As part of the mobile forecast we released last week, we thought it would be interesting to show a little detail about the ad-sponsored directory assistance portion of the forecast. As we wrote previously, we have been watching the market unfold for over a year. The predictions in the original report last October along with earlier briefings are turning out to be correct.
In the most recent report, we forecast that ad-sponsored DA calls will exceed 2 billion annual calls by 2012, a 50 percent CAGR. Further, mobile revenues will grow at 112 percent CAGR over the same period.
A suggestion was made that this forecast is “bearish.” This is a little like saying Google had poor results with a quarter-over-quarter growth rate of 58 percent or that Warren Buffet is a mediocre investor since the compound annual gain of Berkshire from 1965 to 2006 is only 21.4 percent. It’s just plain wrong. The U.S. ad-sponsored DA market is growing — and rapidly. Nevertheless, it’s apparent that we are in a period of heightened expectations due to the stellar performance of a few Internet stars.
The ad-sponsored DA business is about two business segments. The first is the mobile market and the strategic imperative to create a dial-around-business to bypass U.S. wireless carriers. The second is an “Audio Ad Business” that seeks to push audio ads across traditional market boundaries.

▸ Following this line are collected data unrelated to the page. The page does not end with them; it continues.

{"compound": "GeH4", "space_group": "No. 217", "method": "HSE06+D3", "remark": "doubtful", "hole effective mass (harmonic mean over directions) [mₑ]": 1.355}
{"compound": "Zr3TiO8", "space_group": "I-42m", "system": "-0.8% biaxial strain in the (001) plane", "method": "HLE17", "hole effective mass (harmonic mean over directions) [mₑ]": 1.840}
{"compound": "Cu2HPS4", "space_group": "No. 1", "method": "DFT (r2SCAN)", "remark": "doubtful", "hole effective mass (harmonic mean over directions) [mₑ]": 0.699}
{"compound": "YSc2In2N5", "space_group": "No. 160", "method": "DFT (PBEsol)", "hole effective mass (harmonic mean over directions) [mₑ]": 0.407}
{"compound": "C18H12N4", "space_group": "No. 2", "system": "P = 1.5 GPa", "method": "HSE06+D3", "remark": "doubtful", "hole effective mass (harmonic mean over directions) [mₑ]": 0.649}
{"compound": "Al4GaNP4", "space_group": "No. 44", "system": "uniaxially strained by +2% along [001]", "method": "PBEsol+D3(BJ)", "hole effective mass (harmonic mean over directions) [mₑ]": 0.427}
{"compound": "CsMnBr3", "space_group": "P63/mmc", "system": "+2% biaxial strain in the (0001) plane, other dimensions held", "method": "PBEsol+U", "remark": "not the ground state; doubtful", "hole effective mass (harmonic mean over directions) [mₑ]": 1.016}
{"compound": "rhombohedral Lu6MoO12", "method": "DFT (r2SCAN)", "remark": "doubtful", "hole effective mass (harmonic mean over directions) [mₑ]": 2.090}
{"compound": "C8H2I4O4", "space_group": "C2/m", "system": "at 4.5 GPa", "method": "r2SCAN+D3(BJ)", "hole effective mass (harmonic mean over directions) [mₑ]": 0.699}
{"compound": "C6H6IN", "space_group": "No. 11", "method": "rVV10", "remark": "doubtful", "hole effective mass (harmonic mean over directions) [mₑ]": 3.260}
{"compound": "HfO2", "space_group": "No. 60", "system": "uniaxially strained by -1.5% along [001]", "method": "MS-PBEl", "remark": "doubtful", "hole effective mass (harmonic mean over directions) [mₑ]": 2.743}
{"compound": "K2TeO2F4", "space_group": "No. 87", "system": "keeping the Rb2TeO2F4 lattice", "method": "DFT (PBEsol)", "remark": "doubtful", "hole effective mass (harmonic mean over directions) [mₑ]": 8.381}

Here, we’ll focus on the latter.
These markets include terrestrial radio, Internet radio, podcasting, ad-sponsored DA and all other markets where an ‘AdSense’ like audio ad network could be created. This is a prediction that we have been speaking and writing about for some time. It is our belief that Google and others are seeking to create an audio ad business that encompasses many markets. These audio ad products will become audience reach products. The first step, which we are witnessing, will be ad networks and others building and aggregating audience.
In the same fashion that AdWords advertisers can opt in or out of AdSense so too will audio ad subscribers be able to opt in across formats and markets (for example, radio and ad-sponsored DA). There are many subtleties to work through in this emerging market, and we’ll save this discussion for a later post.
The following chart is similar to one in our forecast. It shows the relative upside of audio ads based on geography contrast with the current ad-sponsored DA revenues per call. Please note that the radio prices were reduced to a per-impression basis for comparison sake.
Take a look at the trend line for the “Per Call Ad Sponsored DA Revenues” from the forecast through 2012. Compare the price of an average radio impression nationally (lower dotted line) and the price for a New York City radio impression (upper dotted line). You should keep in mind that the radio spot cost is illustrative and there is a lot of variation by station, cluster, format, market, day-part, time of year, DJ mentions, etc.
Based on current average ad-sponsored DA pricing, we believe there is solid revenue upside, especially in large metro markets. We believe more and more advertisers, even small businesses, will become accustomed to audio ads and this market will grow substantially. The pieces and sales forces are not yet all in place, but we see them coming together. Ad-sponsored DA is a good introduction to audio ads.
Soon, we’ll see companies like Jingle offer a lot more voice services like movies, directions, restaurant reviews, news, weather, etc. Microsoft’s Tellme already offers many of these. Google and others will expand their consumer offerings. Portal-backed ad networks will push audio ads across markets. (Then we’ll write more blogs that link back to this one.)
Some of us have spent a considerable amount of time working with radio and want to offer a word of caution. Before you copy this graphic and rush down to your nearest Clear Channel radio cluster manager, demanding they sell your audio ad product, let us save you some time. They won’t. The cluster manager has a very important job. Pushing, cajoling and demanding the sales force sell out the inventory all day every day — that’s when they are in a good mood.
Regardless, the next few years will be anything but business as usual. In many markets we are on the verge of a “transformative” change.